The slope, \( m \), tells you how steep the line is and the direction it goes. It represents the change in \( y \) for a one-unit increase in \( x \). The y-intercept, \( b \), is the point where the line crosses the y-axis.

• To convert an equation to slope-intercept form, solve for \( y \) in terms of \( x \).
• This form makes graphing straightforward by giving you two key pieces of information: slope \( m \) and y-intercept \( b \).

The first equation \( x - \frac{y}{2} = -4 \) converts to \( y = 2x + 8 \), revealing a slope of 2 and a y-intercept of 8.
The second equation \( 8x - 4y = -1 \) converts to \( y = 2x + \frac{1}{4} \), also showing a slope of 2 but a y-intercept of \( \frac{1}{4} \). The matching slopes indicate the lines are parallel.

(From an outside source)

{"formula": "RbMoO5PCl", "sg": "P4/nmm", "xc": "r2SCAN+U", "atomic volume [Å^3/atom]": 18}
{"formula": "AlVO4", "sg": "P63mc", "xc": "r2SCAN", "atomic volume [Å^3/atom]": 21}
{"formula": "VMnF5", "sg": "C2/c", "xc": "r2SCAN+U", "atomic volume [Å^3/atom]": 13}
{"formula": "AlTh2H4", "sg": "I4/mcm", "xc": "r2SCAN", "atomic volume [Å^3/atom]": 14}
{"formula": "ordered Hf0.5Zr0.5O2", "sg": "P21/c", "xc": "r2SCAN", "atomic volume [Å^3/atom]": 13}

Parallel lines are lines in the same plane that never intersect. They have the same slope but different y-intercepts. When graphing, if two lines have exactly the same slope, they are parallel.
In our system of equations:

• Both lines have a slope of 2.
• However, the y-intercepts differ: 8 for the first line and \( \frac{1}{4} \) for the second.

Because the slopes are equal and the y-intercepts are different, these lines are parallel. As they never meet, there is no solution to the system of equations. Parallel lines visually demonstrate that the equations cannot simultaneously be true for any point in the coordinate plane.

An inconsistent system of equations is one that has no solution. This occurs when the equations represent parallel lines, which means they will never intersect.

• Parallel lines with the same slope but different y-intercepts lead to inconsistency.
• An inconsistent system means there is no common point (or ordered pair) that satisfies both equations.

From our previous steps: the system \( y = 2x + 8 \) and \( y = 2x + \frac{1}{4} \) is inconsistent because the lines do not meet at any point.
When solving systems of equations, identifying parallel lines is key to recognizing inconsistency. No shared solution exists.